I've been exercised about the pros and cons of the Monastic Office compared to the Roman - and of course, the one thing we all want to know about is, Which is longer?
Breviarium monasticum juxta regulam s. patris Benedicti, ad usum Congregationis ss. Vitoni et Hydulphi Ad usum congregationis SS. Vitoni et Hydulphi. Pars Hyemalis-Autumnalis. By Benedictines
(Not having mine own copy of the Breviarium Monasticum, I made use of Google Books for the purposes of making certain comparisons.)
Well, the short answer is, the Psalmody of the Day Hours of the Monastic Breviary is about 4% longer on average, but of course the Monastic Office lacks certain elements of the Roman - it has only two short responsories a day as against five, no Nunc dimittis at Compline, and, at least in the Farnborough Abbey edition, there is no Officium Capituli at the end of Prime. On the other hand, it does have Kyrie and Pater noster at every Hour, which is much to be desiderated. So overall the two are roughly the same length within the limits of this rough measurement.
Short answer to question: The two are each just about as long as the other.
The longer answer is that the devil is in the detail!
For a start, Monastic Lauds is almost twice as long as the Roman, and no wonder: every day it consists of Psalms 66 and 50, then two variable psalms and an Old Testament canticle (on Saturday, the canticle is so long it's broken into two, and only one psalm accompanies it), and then Psalms 148, 149 and 150 sub una Gloria Patri, for a total of seven psalms and a canticle. Prime, on the other hand, is exactly the same length in both rites, despite having quite different psalms allotted to it. Still, of the 289 psalm verses on average in the Monastic Diurnal's psalmody each day, 148 of them - half - are got through at Lauds and Prime, which makes their recitation rather daunting! (I try and say Roman Lauds and Prime before work; I doubt I'd be able to if I used their Benedictine equivalents.)
The Rule of St Benedict wisely provides that Terce, Sext and None be short; they are in fact each only about two-thirds as long as the comparable Roman Hours. What a relief after Lauds...
As for Vespers and Compline, Roman or Monastic, their length is almost the same.
My final reflection: while Traddies do tend to deprecate the psalter reform of Pope St Pius X, he did make it possible to get through all 150 psalms in the week* - which remains no mean feat even with the '62 Breviary, I can assure anyone: you need to devote an hour a day at least to it! - and did so by using each psalm only once, rather than repeating psalms on different days (as is done at Lauds, the Little Hours and Compline in the Monastic Breviary, and as was done even more in the pre-1912 Roman Breviary, which included such fatiguing joys as praying the whole of Psalm 118 every day).
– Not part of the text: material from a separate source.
"P", "P", "P", "Pd", "P", "P", "P", "Al", "Al", "Al", "Al", "Al", "Al", "P", "P", "P", "P", "P", "P", "Al", "Al", "Al", "Al", "Al", "Al", "P", "P", "P", "P", "P", "P", "Al", "Al", "Al", "Al", "Al", "Al", "P", "P", "P", "P", "P", "P", "Al", "Al", "Al", "Al", "Al", "Al", "P", "P", "P", "P", "P", "P", "Al", "Al", "Al", "Al", "Al", "Al", "P", "P", "P", "P", "P", "P", "Al", "Al", "Al", "Al", "Al", "Al", "P", "P", "P", "P", "P", "P", "Al", "Al", "Al", "Al", "Al", "Al", "P", "P", "P", "P", "P", "P", "Al", "Al", "Al", "Al", "Al", "Al", "P", "P", "P", "P", "P", "P", "Al", "Al", "Pd", "Al", "Al", "Pd", "Al", "Al", "Pd", "Pd", "Pd", "Pd", "Pd", "Pd", "Bi", "Pd", "Bi", "Bi", "Bi", "Bi", "Bi", "Bi", "Bi", "Bi", "Bi", "Bi", "Bi", "Bi", "Bi", "Bi", "Bi", "Pd", "Pd", "Pd", "Pd", "Pd", "Pd", "Pd", "Pd", "Bi", "Bi", "Bi", "Bi", "Bi", "Bi", "Bi", "Bi"], "cartesian_positions_angstrom": [[-2.593, 5.134, -16.178], [-8.242, 10.604, -15.727], [0.324, 2.148, -15.297], [0.827, 5.788, -14.582], [-7.73, 13.823, -14.537], [-1.925, 8.498, -14.495], [-5.2, 11.456, -14.232], [-5.785, 8.077, -13.846], [-1.349, 4.105, -13.871], [-3.551, 6.279, -13.832], [-9.74, 11.956, -13.656], [1.724, 3.533, -13.284], [-1.109, 6.695, -12.42], [-6.05, 13.26, -12.198], [-3.188, 4.517, -12.043], [-11.499, 11.688, -11.954], [-5.6, 5.764, -11.905], [-8.077, 11.639, -11.867], [-5.915, 10.258, -11.84], [-2.05, 2.247, -11.86], [-7.621, 7.776, -11.667], [-3.422, 7.614, -11.666], [-0.194, 4.006, -11.686], [-3.805, 9.622, -10.366], [-7.811, 9.711, -10.32], [-7.802, 13.53, -10.348], [1.985, 3.658, -10.428], [0.045, 1.905, -10.34], [-0.12, 5.921, -10.29], [-3.77, 5.842, -10.127], [-5.81, 9.691, -8.974], [-5.893, 13.517, -8.94], [-1.964, 2.023, -8.973], [-5.783, 5.8, -8.887], [-1.881, 5.839, -8.768], [-9.691, 13.427, -8.79], [1.918, 3.888, -7.573], [-5.794, 11.595, -7.57], [-5.804, 7.767, -7.576], [-9.681, 11.518, -7.489], [-1.92, 3.862, -7.498], [-1.931, 7.783, -7.466], [-3.861, 11.61, -6.171], [-7.714, 11.596, -6.15], [-3.856, 3.876, -6.13], [-3.888, 7.745, -6.148], [-0.035, 0.001, -6.149], [0.013, 3.866, -6.147], [-7.738, 9.673, -4.788], [-7.738, 13.542, -4.788], [-3.869, 5.804, -4.788], [-3.869, 9.673, -4.788], [0.0, 1.935, -4.788], [0.0, 5.804, -4.788], [-1.935, 9.673, -3.42], [-5.804, 9.673, -3.42], [1.935, 5.804, -3.42], [-1.935, 5.804, -3.42], [-5.804, 13.542, -3.42], [-9.673, 13.542, -3.42], [-5.804, 7.738, -2.052], [-5.804, 11.608, -2.052], [-1.935, 3.869, -2.052], [-1.935, 7.738, -2.052], [-9.673, 11.608, -2.052], [1.935, 3.869, -2.052], [-3.869, 3.869, -0.684], [-3.869, 7.738, -0.684], [0.0, 0.0, -0.684], [0.0, 3.869, -0.684], [-7.738, 7.738, -0.684], [-7.738, 11.608, -0.684], [-3.869, 5.804, 0.684], [-3.869, 9.673, 0.684], [0.0, 1.935, 0.684], [0.0, 5.804, 0.684], [-7.738, 9.673, 0.684], [-7.738, 13.542, 0.684], [1.935, 5.804, 2.052], [-1.935, 5.804, 2.052], [-5.804, 13.542, 2.052], [1.935, 1.935, 2.052], [-5.804, 5.804, 2.052], [-5.804, 9.673, 2.052], [-1.935, 3.869, 3.42], [-1.935, 7.738, 3.42], [-9.673, 11.608, 3.42], [1.935, 3.869, 3.42], [-5.804, 7.738, 3.42], [-5.804, 11.608, 3.42], [0.0, 0.0, 4.788], [0.0, 3.869, 4.788], [-7.738, 7.738, 4.788], [-7.738, 11.608, 4.788], [-3.869, 3.869, 4.788], [-3.869, 7.738, 4.788], [-0.012, 1.938, 6.167], [0.005, 5.802, 6.166], [-7.742, 9.678, 6.16], [-7.742, 13.543, 6.162], [-3.854, 5.798, 6.164], [-3.874, 9.67, 6.158], [-1.931, 9.643, 7.504], [-9.675, 9.685, 7.522], [1.927, 1.95, 7.52], [-5.808, 9.687, 7.522], [-1.918, 5.783, 7.54], [-1.942, 1.941, 7.548], [-5.817, 7.718, 8.844], [-9.703, 11.624, 8.894], [-1.907, 7.721, 8.903], [1.938, 3.869, 8.916], [-5.795, 11.627, 8.903], [-1.934, 3.866, 8.954], [-3.888, 7.686, 10.168], [-7.758, 11.68, 10.214], [-7.705, 7.753, 10.244], [0.021, 3.816, 10.291], [-0.008, 0.026, 10.3], [-0.006, 7.71, 10.324], [-3.926, 9.582, 11.551], [-7.708, 9.755, 11.564], [0.054, 5.728, 11.667], [-3.91, 5.858, 11.667], [-7.797, 13.566, 11.678], [0.006, 1.917, 11.748], [-5.787, 13.401, 12.897], [-1.904, 5.796, 13.035], [-7.549, 7.725, 13.025], [-5.816, 9.956, 13.07], [-2.154, 9.39, 13.152], [-3.773, 3.86, 13.17], [1.948, 2.091, 13.194], [-1.908, 1.971, 13.209], [-4.579, 7.598, 13.378], [-11.193, 11.691, 13.692], [-5.971, 11.855, 14.773], [-2.092, 7.544, 14.868], [-1.541, 4.017, 14.851], [1.704, 3.918, 14.844], [-8.744, 10.979, 15.183], [-4.043, 9.74, 15.155], [-3.892, 5.545, 15.569], [-6.429, 8.206, 15.532], [0.2, 6.037, 15.921], [-0.017, 1.936, 15.913], [-7.866, 13.921, 16.06], [-3.041, 8.514, 17.398], [-5.508, 11.052, 17.454], [-4.894, 6.43, 19.081], [-7.59, 9.185, 19.179], [-10.396, 12.028, 19.053], [-1.748, 3.432, 18.811], [-4.302, 9.77, 20.365], [-7.085, 12.668, 20.106], [1.787, 3.985, 19.581], [-1.215, 6.811, 19.743], [-6.121, 7.859, 21.2], [-8.893, 10.732, 21.127], [-0.043, 2.232, 20.808], [-3.17, 5.03, 20.766], [-1.975, 8.88, 21.613], [-5.012, 11.938, 21.975], [-7.81, 14.974, 21.548], [1.061, 6.134, 21.264], [-3.791, 7.026, 22.702], [-6.812, 10.043, 22.988], [-9.59, 13.039, 22.572], [-0.94, 4.431, 22.342], [-3.242, 10.51, 23.65], [-6.378, 13.668, 23.753], [2.49, 4.972, 23.41], [-0.197, 7.608, 23.369]]}, "structure_relaxed_in_r2scan": {"lattice_angstrom": [[3.869, 3.869, 0.0], [-11.608, 11.608, 0.0], [3.058, -2.169, 41.26]], "species": ["Bi", "Bi", "Bi", "Bi", "Bi", "Bi", "Bi", "Bi", "Pd", "Pd", "Pd", "Pd", "Pd", "Pd", "Al", "Al", "Pd", "Al", "Pd", "Pd", "Al", "Al", "Al", "P", "P", "P", "Pd", "P", "P", "P", "Al", "Al", "Al", "Al", "Al", "Al", "P", "P", "P", "P", "P", "P", "Al", "Al", "Al", "Al", "Al", "Al", "P", "P", "P", "P", "P", "P", "Al", "Al", "Al", "Al", "Al", "Al", "P", "P", "P", "P", "P", "P", "Al", "Al", "Al", "Al", "Al", "Al", "P", "P", "P", "P", "P", "P", "Al", "Al", "Al", "Al", "Al", "Al", "P", "P", "P", "P", "P", "P", "Al", "Al", "Al", "Al", "Al", "Al", "P", "P", "P", "P", "P", "P", "Al", "Al", "Al", "Al", "Al", "Al", "P", "P", "P", "P", "P", "P", "Al", "Al", "Al", "Al", "Al", "Al", "P", "P", "P", "P", "P", "P", "Al", "Al", "Pd", "Al", "Al", "Pd", "Al", "Al", "Pd", "Pd", "Pd", "Pd", "Pd", "Pd", "Bi", "Pd", "Bi", "Bi", "Bi", "Bi", "Bi", "Bi", "Bi", "Bi", "Bi", "Bi", "Bi", "Bi", "Bi", "Bi", "Bi", "Pd", "Pd", "Pd", "Pd", "Pd", "Pd", "Pd", "Pd", "Bi", "Bi", "Bi", "Bi", "Bi", "Bi", "Bi", "Bi"], "cartesian_positions_angstrom": [[-2.612, 5.147, -16.298], [-8.26, 10.647, -15.874], [0.286, 2.162, -15.348], [0.711, 5.848, -14.652], [-7.786, 13.826, -14.515], [-1.88, 8.476, -14.538], [-5.202, 11.5, -14.261], [-5.841, 8.024, -13.9], [-1.404, 4.114, -13.921], [-3.518, 6.276, -13.808], [-9.742, 11.936, -13.67], [1.705, 3.628, -13.398], [-1.102, 6.665, -12.413], [-6.078, 13.248, -12.272], [-3.18, 4.49, -11.983], [-11.483, 11.68, -11.927], [-5.614, 5.751, -11.967], [-8.103, 11.616, -11.813], [-5.938, 10.274, -11.923], [-2.054, 2.235, -11.902], [-7.667, 7.78, -11.658], [-3.382, 7.607, -11.64], [-0.243, 4.038, -11.715], [-3.822, 9.619, -10.366], [-7.744, 9.689, -10.278], [-7.777, 13.526, -10.347], [1.918, 3.557, -10.608], [0.039, 1.924, -10.382], [-0.14, 5.938, -10.267], [-3.814, 5.851, -10.123], [-5.788, 9.669, -8.932], [-5.869, 13.52, -8.947], [-1.957, 1.951, -9.014], [-5.814, 5.796, -8.873], [-1.908, 5.826, -8.774], [-9.679, 13.476, -8.821], [1.926, 3.883, -7.545], [-5.788, 11.6, -7.561], [-5.8, 7.749, -7.541], [-9.682, 11.545, -7.518], [-1.92, 3.829, -7.528], [-1.934, 7.77, -7.465], [-3.866, 11.612, -6.165], [-7.725, 11.6, -6.166], [-3.845, 3.869, -6.147], [-3.88, 7.74, -6.143], [-0.024, 0.003, -6.158], [0.006, 3.868, -6.16], [-7.738, 9.673, -4.788], [-7.738, 13.542, -4.788], [-3.869, 5.804, -4.788], [-3.869, 9.673, -4.788], [0.0, 1.935, -4.788], [0.0, 5.804, -4.788], [-1.935, 9.673, -3.42], [-5.804, 9.673, -3.42], [1.935, 5.804, -3.42], [-1.935, 5.804, -3.42], [-5.804, 13.542, -3.42], [-9.673, 13.542, -3.42], [-5.804, 7.738, -2.052], [-5.804, 11.608, -2.052], [-1.935, 3.869, -2.052], [-1.935, 7.738, -2.052], [-9.673, 11.608, -2.052], [1.935, 3.869, -2.052], [-3.869, 3.869, -0.684], [-3.869, 7.738, -0.684], [0.0, 0.0, -0.684], [0.0, 3.869, -0.684], [-7.738, 7.738, -0.684], [-7.738, 11.608, -0.684], [-3.869, 5.804, 0.684], [-3.869, 9.673, 0.684], [0.0, 1.935, 0.684], [0.0, 5.804, 0.684], [-7.738, 9.673, 0.684], [-7.738, 13.542, 0.684], [1.935, 5.804, 2.052], [-1.935, 5.804, 2.052], [-5.804, 13.542, 2.052], [1.935, 1.935, 2.052], [-5.804, 5.804, 2.052], [-5.804, 9.673, 2.052], [-1.935, 3.869, 3.42], [-1.935, 7.738, 3.42], [-9.673, 11.608, 3.42], [1.935, 3.869, 3.42], [-5.804, 7.738, 3.42], [-5.804, 11.608, 3.42], [0.0, 0.0, 4.788], [0.0, 3.869, 4.788], [-7.738, 7.738, 4.788], [-7.738, 11.608, 4.788], [-3.869, 3.869, 4.788], [-3.869, 7.738, 4.788], [-0.018, 1.942, 6.164], [-0.005, 5.804, 6.158], [-7.746, 9.682, 6.156], [-7.745, 13.547, 6.163], [-3.861, 5.804, 6.15], [-3.878, 9.676, 6.148], [-1.936, 9.658, 7.499], [-9.676, 9.703, 7.532], [1.918, 1.954, 7.53], [-5.811, 9.705, 7.521], [-1.935, 5.806, 7.534], [-1.954, 1.96, 7.546], [-5.804, 7.735, 8.826], [-9.702, 11.637, 8.917], [-1.924, 7.743, 8.893], [1.919, 3.888, 8.898], [-5.808, 11.645, 8.902], [-1.978, 3.898, 8.932], [-3.893, 7.705, 10.187], [-7.752, 11.696, 10.26], [-7.695, 7.764, 10.217], [-0.02, 3.864, 10.256], [-0.035, 0.039, 10.296], [-0.038, 7.756, 10.338], [-3.924, 9.634, 11.52], [-7.674, 9.736, 11.551], [-0.002, 5.766, 11.653], [-3.936, 5.899, 11.716], [-7.806, 13.601, 11.714], [-0.036, 1.973, 11.656], [-5.736, 13.324, 12.888], [-1.94, 5.803, 13.072], [-7.525, 7.783, 13.174], [-5.774, 9.907, 13.064], [-2.183, 9.35, 13.124], [-3.741, 3.802, 13.292], [1.84, 1.934, 13.134], [-1.922, 1.959, 13.127], [-4.66, 7.491, 13.626], [-10.957, 11.327, 13.909], [-6.088, 11.809, 14.78], [-2.118, 7.584, 14.883], [-1.411, 3.894, 14.827], [1.83, 3.886, 14.778], [-8.671, 10.741, 15.486], [-4.079, 9.752, 15.23], [-3.689, 5.37, 15.675], [-6.455, 8.229, 15.652], [0.224, 5.923, 15.98], [0.194, 1.771, 15.773], [-7.961, 13.769, 16.33], [-2.922, 8.516, 17.442], [-5.429, 11.111, 17.499], [-4.791, 6.497, 19.003], [-7.48, 9.254, 19.008],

As a result, even if one only prays the Day Hours of the Roman Breviary, one is exposed to 115 of the psalms, over three-quarters of the total - whereas, because of its repetitions, the Benedictine Diurnal only includes 72 psalms, just less than half of the Psalter.
*Recall what the Holy Patriarch St Benedict said in his Rule (chapter xviii):
We especially impress this, that, if this distribution of the psalms should perchance displease anyone, he arrange them if he thinketh another better, by all means seeing to it that the whole Psalter of one hundred and fifty psalms be said every week, and that it always start again from the beginning at Matins on Sunday; because those monks show too lax a service in their devotion who in the course of a week chant less than the whole Psalter with its customary canticles; since we read, that our holy forefathers promptly fulfilled in one day what we lukewarm monks should, please God, perform at least in a week.
What then of the Night Office? (Which is called Matins, rather misleadingly, in the Roman, and Vigils in the Monastic terminology: both contain one or more Nocturns.)
It is said that an angel revealed to a desert Father that twelve was the appropriate number of psalms for the Night Office, and this is the number adhered to in the Monastic Nocturnal. Be that as it may, in the Roman the number nine - no doubt in honour of the Nine Choirs of the angelic host - was settled on for feasts long ago, and since 1912 this has been the number of psalm-portions for each night. Note how much longer Monastic Vigils must be: it must get through 78 psalms (some divided in twain) each week, and each Hour begins not just with Psalm 94, but with Psalm 3 beforehand. Most holy, but very lengthy... Whereas the Roman arrangement since 1912 has only had to cover 35 psalms a week, or 5 a night (again, breaking longer ones up into parts, as in the Day Hours as well), plus the prefatory Invitatory (Ps 94).
Again, I find Roman Matins quite long enough, and quail at the very idea of attempting Monastic Vigils.